For the most part, the extant Soviet rail system was used, but it was fairly sparse in the western part of the country. Add to it that the roads were poorly maintained and when it rained, they turned into a quagmire. It also did not help that Soviet partisans put forth a constant effort to disrupt supply lines. What this meant is that once an offensive really got going, it had to stop for lack of fuel, ammunition, spare parts, and replacement troops and equipment.
The assault on Stalingrad is a prime example of this. The initial forays were hugely successful for the Germans. The Soviet army was poorly led, poorly equipped, and the Soviet troops were not well trained. Despite having the best tank around, the Soviets did not employ them well and some of the largest tank battles of the war were fought during the move towards Stalingrad. The lack of proper strategic and tactical thinking even left the town wide open for nearly a week. It is just a fortune of war that the Germans had outrun their supply line and could not take advantage of the situation.

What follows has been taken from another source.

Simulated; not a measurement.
{"formula": "Cr4P3", "space_group": "C2/m", "property": "relaxed structure and formation energy", "method": {"name": "r²SCAN", "program": "dft", "known_error": "On magnetic metals in our tests, it missed measured formation enthalpies by 0.08 eV per atom and volumes by 2% on average. Its competing phases and elements may have used any of our builds. Put on one zero, their energies agreed within 0.13 meV per atom in nine of ten, but about one magnetic run in fifty ended in another state."}, "notes": ["The hull is built from a list of measured and predicted phases of these elements, in the same method. Most of those were relaxed by a learned potential and then loosely by DFT, which in a few left the potential's cell as it was.", "In our tests the cohesive energies of 22 transition metals missed by 0.4 eV per atom on average, and a compound carries its elements' errors in proportion.", "The states at the Fermi level are averaged over about 0.1 eV.", "A label such as Cr1 counts that element's sites, in the structure's order.", "The formation energy is relative to antiferromagnetic bcc Cr and black P (measured enthalpies usually start from red P or else from white P, which lies higher).", "r²SCAN puts the magnetic metals Cr, Fe and Co too low in energy beside many of their compounds, so one that has been made can seem unstable, most of all where that element is among its competing phases. In our tests, the formation energies of CoSb, Co₂P, Zr₂Co, HfCo₂, FeGe, FeSi and Cr₃Si lay about 0.1 to 0.2 eV per atom above measured ones, but those of Pt's alloys with Cr or Fe (CrPt₃, FePt, FePt₃ and Fe₃Pt) lay about as far below.", "r²SCAN can give a metal moments that are too large, or that the real one lacks, and can choose the wrong order.", "r²SCAN's large moments on Cr made several metals' volumes over 5% too large in our tests."], "caution": "Some of these results are doubtful; see the notes after them.", "values": {"formation_energy_eV_per_atom": -0.501, "energy_above_hull_meV_per_atom": 0, "cohesive_energy_eV_per_atom": 3.94, "band_gap_eV": 0.0, "states_at_fermi_level_per_eV_per_atom": 0.44, "unenhanced_sommerfeld_coefficient_mJ_per_K2_per_mol_of_atoms": 1.04, "density_g_per_cm3": 5.17, "volume_Å3_per_atom": 13.82, "magnetic_order": "antiferromagnetic", "kind_of_order_is_decided_in_this_method": true, "net_moment_μB_per_formula_unit": 0.0, "dimensions_of_bonding": 3, "is_polar": false, "nearest_neighbours_Å": {"Cr–P": 2.3}, "neighbours": {"Cr1 and Cr3": "6 P at 2.36 to 2.58 Å and 2 Cr at 2.70 to 2.94 Å [CrP₆ octahedron, angles 85 to 96°]", "Cr2": "4 P (2 at 2.30 and 2 at 2.39 Å) and 8 Cr (4 at 2.69 and 4 at 2.75 Å)", "Cr4": "5 P (1 at 2.39, 2 at 2.42 and 2 at 2.51 Å) and 6 Cr at 2.75 to 3.05 Å", "Cr5": "5 P (1 at 2.36, 2 at 2.40 and 2 at 2.45 Å) and 5 Cr at 2.69 to 2.98 Å", "P1": "7 Cr at 2.30 to 2.42 Å", "P2": "8 Cr at 2.39 to 2.58 Å", "P3": "6 Cr (1 at 2.36, 2 at 2.44 and 3 at 2.49 Å)"}, "lowest_mixture_of_other_formulas": [{"formula": "CrP", "space_group": "Pnma", "share_of_atoms": 0.571, "formation_energy_eV_per_atom": -0.571, "structure_is_from": "the Materials Project"}, {"formula": "Cr2P", "space_group": "P-62m", "share_of_atoms": 0.429, "formation_energy_eV_per_atom": -0.406, "structure_is_from": "the Materials Project"}], "energy_above_that_mixture_meV_per_atom": -1}, "structure": {"cell": {"a": 12.758, "b": 3.486, "c": 8.844, "beta": 100.48}, "sites": [["Cr", "2a", 0, 0, 0], ["Cr", "2c", 0, 0, 0.5], ["Cr", "4i", 0.2215, 0, 0.1677], ["Cr", "4i", 0.3462, 0, 0.5622], ["Cr", "4i", 0.4339, 0, 0.2716], ["P", "4i", 0.064, 0, 0.2731], ["P", "4i", 0.1777, 0, 0.6453], ["P", "4i", 0.3621, 0, 0.0064]], "relaxed_in": "r²SCAN", "before_relaxation": {"source": "a guess, made by putting other elements into another crystal's structure, and relaxing or resizing it with learned potentials", "space_group": "C2/m", "cell": {"a": 13.088, "b": 3.227, "c": 9.115, "beta": 101.03}, "sites": [["Cr", "2a", 0, 0, 0], ["Cr", "2c", 0, 0, 0.5], ["Cr", "4i", 0.2256, 0, 0.1722], ["Cr", "4i", 0.3428, 0, 0.5617], ["Cr", "4i", 0.4416, 0, 0.2673], ["P", "4i", 0.0709, 0, 0.2662], ["P", "4i", 0.1776, 0, 0.6498], ["P", "4i", 0.3582, 0, 0.0111]]}}, "notes_on_the_results": {"notes": ["DFT reaches this structure both by itself and after a learned potential has taken the relaxation's first steps. No distortion of lower symmetry was looked for, except any that an order of spins or orbitals brings, so the crystal may be unstable against one.", "Through its 4 to 6 P, each Cr shares faces with 0 to 2 Cr, edges with 6 to 11 Cr, and corners with 10 to 15 Cr (Cr–P–Cr 123 to 157°).", "Learned potentials relaxed some other structures of this formula and put them higher, and DFT didn't calculate them, so one may still be lower."]}, "run_times": {"relaxation_and_ground_state": ["The learned potential PET-OMat, first guess at the structure, which DFT may not use (14 atoms): 7 s on 4 vCPUs (AMD EPYC).", "r²SCAN single point, 2 runs (14 atoms, 60 k-points, spin-polarised): 3.9 to 6.4 min each on 4 vCPUs (AMD EPYC).", "r²SCAN single point, 7 runs (14 atoms, 240 k-points, spin-polarised, light settings): 60 s to 3.4 min each on 16 vCPUs (AMD EPYC), summing to 13 min.", "r²SCAN relaxation, 22 runs (spin-polarised): from 16 s (14 atoms, 225 k-points, 3 steps) to 86 s (28 atoms, 120 k-points, 9 steps) on 16 vCPUs, summing to 18 min.", "r²SCAN single point, 159 runs: from 4 s (14 atoms, 240 k-points, light settings) to 90 s (28 atoms, 120 k-points, spin-polarised, light settings) on 16 vCPUs (AMD EPYC), summing to 59 min.", "r²SCAN single point (14 atoms, 60 k-points, spin-polarised): 21 s on 4 vCPUs (AMD EPYC).", "r²SCAN single point with band energies (28 atoms, 240 k-points, bands at 184 k-points, spin-polarised): 97 s on 16 vCPUs (AMD EPYC).", "Together these used 25 vCPU-hours."]}}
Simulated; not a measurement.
{"formula": "SiC", "space_group": "P3m1", "property": "lattice thermal conductivity", "of": {"temperature_K": 600}, "method": {"name": "the phonons' Boltzmann equation with three-phonon, four-phonon and isotope scattering, and wave-like tunnelling between branches, on forces from r²SCAN", "program": "The DFT code, phono3py 4.13 and FourPhonon 1.3, with our own scripts for the force constants", "known_error": "In our test of r²SCAN near 300 K on 44 crystals that are bonded in three dimensions, it lay typically 13% above single crystals' measured values and 50% above polycrystals', and one in ten was off by a factor of 2."}, "notes": ["The conductivity is a mean over directions, for the perfect lattice as it is at 0 K, whether or not that survives to this temperature.", "The force constants were fitted to the forces in 48 randomly displaced supercells, with Born charges found by perturbation theory with r²SCAN.", "The strongest bonds set the cubic forces' share, which says little of a loosely held atom.", "The carriers' medians are weighted by the heat that each mode carries, and that of the free path needn't be the product of the other two. These medians follow whichever modes still carry the heat, so more scattering can raise them.", "Branches are counted from the lowest at each wavevector.", "The phonons' mesh has 147 wavevectors, and a listed mode's share of the heat is that of all its equivalent wavevectors together. The modes nearest Γ also stand for the longer waves that the mesh misses, so their shares, and those of the lowest frequencies, depend on the mesh.", "Tunnelling between branches is in the conductivity, and is left out of the shares of the heat and of the medians.", "Wavevectors q are in the reciprocal axes of the conventional cell.", "The remaining notes are on the crystal's structure and ground state.", "The gap in r²SCAN is typically 20 to 30% too narrow, by our tests."], "caution": "Some of these results are doubtful; see the notes after them.", "structure": {"cell": {"a": 3.078, "c": 45.335}, "sites": [["Si", "1a", 0, 0, 0], ["Si", "1a", 0, 0, 0.1111], ["Si", "1a", 0, 0, 0.2223], ["Si", "1a", 0, 0, 0.3334], ["Si", "1a", 0, 0, 0.4445], ["Si", "1a", 0, 0, 0.5556], ["Si", "1a", 0, 0, 0.6668], ["Si", "1a", 0, 0, 0.7779], ["Si", "1b", "1/3", "2/3", 0.0556], ["Si", "1b", "1/3", "2/3", 0.2778], ["Si", "1b", "1/3", "2/3", 0.5001], ["Si", "1b", "1/3", "2/3", 0.7224], ["Si", "1b", "1/3", "2/3", 0.889], ["Si", "1c", "2/3", "1/3", 0.1667], ["Si", "1c", "2/3", "1/3", 0.389], ["Si", "1c", "2/3", "1/3", 0.6112], ["Si", "1c", "2/3", "1/3", 0.8334], ["Si", "1c", "2/3", "1/3", 0.9445], ["C", "1a", 0, 0, 0.0417], ["C", "1a", 0, 0, 0.1528], ["C", "1a", 0, 0, 0.2639], ["C", "1a", 0, 0, 0.375], ["C", "1a", 0, 0, 0.4862], ["C", "1a", 0, 0, 0.5973], ["C", "1a", 0, 0, 0.7084], ["C", "1a", 0, 0, 0.8196], ["C", "1b", "1/3", "2/3", 0.0974], ["C", "1b", "1/3", "2/3", 0.3196], ["C", "1b", "1/3", "2/3", 0.5419], ["C", "1b", "1/3", "2/3", 0.7641], ["C", "1b", "1/3", "2/3", 0.9308], ["C", "1c", "2/3", "1/3", 0.2085], ["C", "1c", "2/3", "1/3", 0.4308], ["C", "1c", "2/3", "1/3", 0.653], ["C", "1c", "2/3", "1/3", 0.8751], ["C", "1c", "2/3", "1/3", 0.9862]], "relaxed_in": "r²SCAN", "starting_structure": "a calculated one from the Materials Project"}, "values": {"conductivity_W_per_m_K": 150, "conductivity_by_axis_W_per_m_K": null, "isotopically_pure_conductivity_W_per_m_K": 150, "conductivity_in_100_nm_grains_W_per_m_K": 61, "frequency_below_which_heat_is_carried_in_100_nm_grains_cm-1": {"50%": 290, "90%": 471}, "percent_of_heat_by_the_lowest_three_branches_in_100_nm_grains": 12, "lattice_thermal_diffusivity_mm2_per_s": 44, "isochoric_heat_capacity_MJ_per_m3_K": 3.33, "heat_carriers": {"median_free_path_nm": 160, "median_speed_km_per_s": 6.6, "median_lifetime_ps": 15, "percent_of_heat_capacity_that_carries_half_the_heat": 1.6}, "frequency_below_which_heat_is_carried_cm-1": {"50%": 212, "90%": 381}, "percent_of_heat_by_frequency_cm-1": {"0 to 50": 8, "50 to 100": 5, "100 to 150": 26, "150 to 200": 9, "200 to 250": 17, "250 to 300": 11, "300 to 350": 11, "350 to 400": 4, "400 to 450": 3, "450 to 500": 2, "over 500": 4}, "percent_of_heat_by_branch": {"1": 11, "2": 10, "3": 5, "4": 7, "5": 6, "6": 5, "7 to 108": 56}, "modes_that_carry_the_most_heat": [{"branch": 4, "at": "q = (0, 0, 1/3)", "equivalent_wavevectors": 2, "frequency_cm-1": 36, "speed_km_per_s": 7.2, "lifetime_ps": 520, "percent_of_heat": 3.2}, {"branch": 5, "at": "q = (0, 0, 1/3)", "equivalent_wavevectors": 2, "frequency_cm-1": 36, "speed_km_per_s": 7.2, "lifetime_ps": 520, "percent_of_heat": 3.2}, {"branch": 1, "at": "q = (1/7, 0, 0)", "equivalent_wavevectors": 6, "frequency_cm-1": 127, "speed_km_per_s": 6.9, "lifetime_ps": 55, "percent_of_heat": 3.2}, {"branch": 2, "at": "q = (1/7, 0, 0)", "equivalent_wavevectors": 6, "frequency_cm-1": 133, "speed_km_per_s": 6.4, "lifetime_ps": 62, "percent_of_heat": 3.0}, {"branch": 1, "at": "q = (0, 1/7, 1/3)", "equivalent_wavevectors": 6, "frequency_cm-1": 129, "speed_km_per_s": 6.9, "lifetime_ps": 54, "percent_of_heat": 3.0}, {"branch": 1, "at": "q = (1/7, 0, 1/3)", "equivalent_wavevectors": 6, "frequency_cm-1": 129, "speed_km_per_s": 6.9, "lifetime_ps": 54, "percent_of_heat": 3.0}, {"branch": 2, "at": "q = (1/7, 0, 1/3)", "equivalent_wavevectors": 6, "frequency_cm-1": 134, "speed_km_per_s": 6.5, "lifetime_ps": 62, "percent_of_heat": 2.9}, {"branch": 2, "at": "q = (0, 1/7, 1/3)", "equivalent_wavevectors": 6, "frequency_cm-1": 134, "speed_km_per_s": 6.5, "lifetime_ps": 62, "percent_of_heat": 2.9}], "heat_capacity_weighted_anharmonic_linewidth_percent_of_frequency": 0.37, "cubic_forces_at_classical_thermal_displacements_percent_of_harmonic": 14, "four_phonon_percent_of_heat_carrying_phonons_scattering": 3, "tunnelling_percent_of_conductivity": 3}, "ground_state": {"method": "r²SCAN", "program": "dft", "energy_above_hull_meV_per_atom": 0, "magnetic_order": "none"}, "notes_on_the_results": {"notes": ["The values by direction aren't settled, since the mesh of phonons is too coarse for them.", "The conductivity would be 4% higher without four-phonon scattering, and 3% lower in the relaxation-time approximation.", "The grains' walls are taken to scatter every phonon. The conductivity in grains includes 4.4 W/(m K) of tunnelling, which was calculated again with the walls' scattering added to the modes' widths.", "By the fitted force constants, the lowest optical mode at Γ is 53 cm⁻¹, moving the atoms mostly perpendicular to c, with 70% of its kinetic energy on Si and 30% on C; and the lowest mode of the waves that double the cell, at A, is 27 cm⁻¹, moving the atoms mostly perpendicular to c, with 70% of its kinetic energy on Si and 30% on C. Under 40 cm⁻¹ the fit can be off by tens of cm⁻¹, and can hide a weak instability. A mode can be low because its atoms are heavy, so these shares needn't show which atom is held most loosely.", "A separate calculation of its harmonic spectrum, by frozen waves, found no imaginary mode at its own wavevectors."]}, "run_times": {"this_property": ["Drawing of randomly displaced supercells: 6 s on 4 vCPUs (Intel Xeon).", "r²SCAN single point, 52 runs: from 6 s (108 atoms, 9 k-points) to 76 s (180 atoms, 12 k-points) on 16 vCPUs, summing to 23 min.", "r²SCAN DFPT permittivity and Born charges with their ground state (36 atoms, 64 k-points, further k-points of its own for the field's response): 35 s on 16 vCPUs (AMD EPYC).", "phono3py and FourPhonon, phonon Boltzmann transport with three-phonon scattering and randomly sampled four-phonon processes, after a fit of force constants to given forces (36 atoms, 147 three-phonon q-points): 20 min on 16 vCPUs (AMD EPYC).", "Together these used 12 vCPU-hours."]}}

The author does a superlative job of telling the story of this conflict, from the build up, through the various battles in the push towards the city. At the end of this volume, it certainly appears that the Soviets are doomed to lose yet another major land battle. As with other books in this series, the various armies and leaders are profiled, giving their strengths and weaknesses. All of this is additionally enhanced by some great period photos as well as the maps and illustrations of Steve Noon, who many of you will recognize from other editions.
In all, it is a well done history of a campaign of which many are aware, but few really understand. This edition helps in that understanding.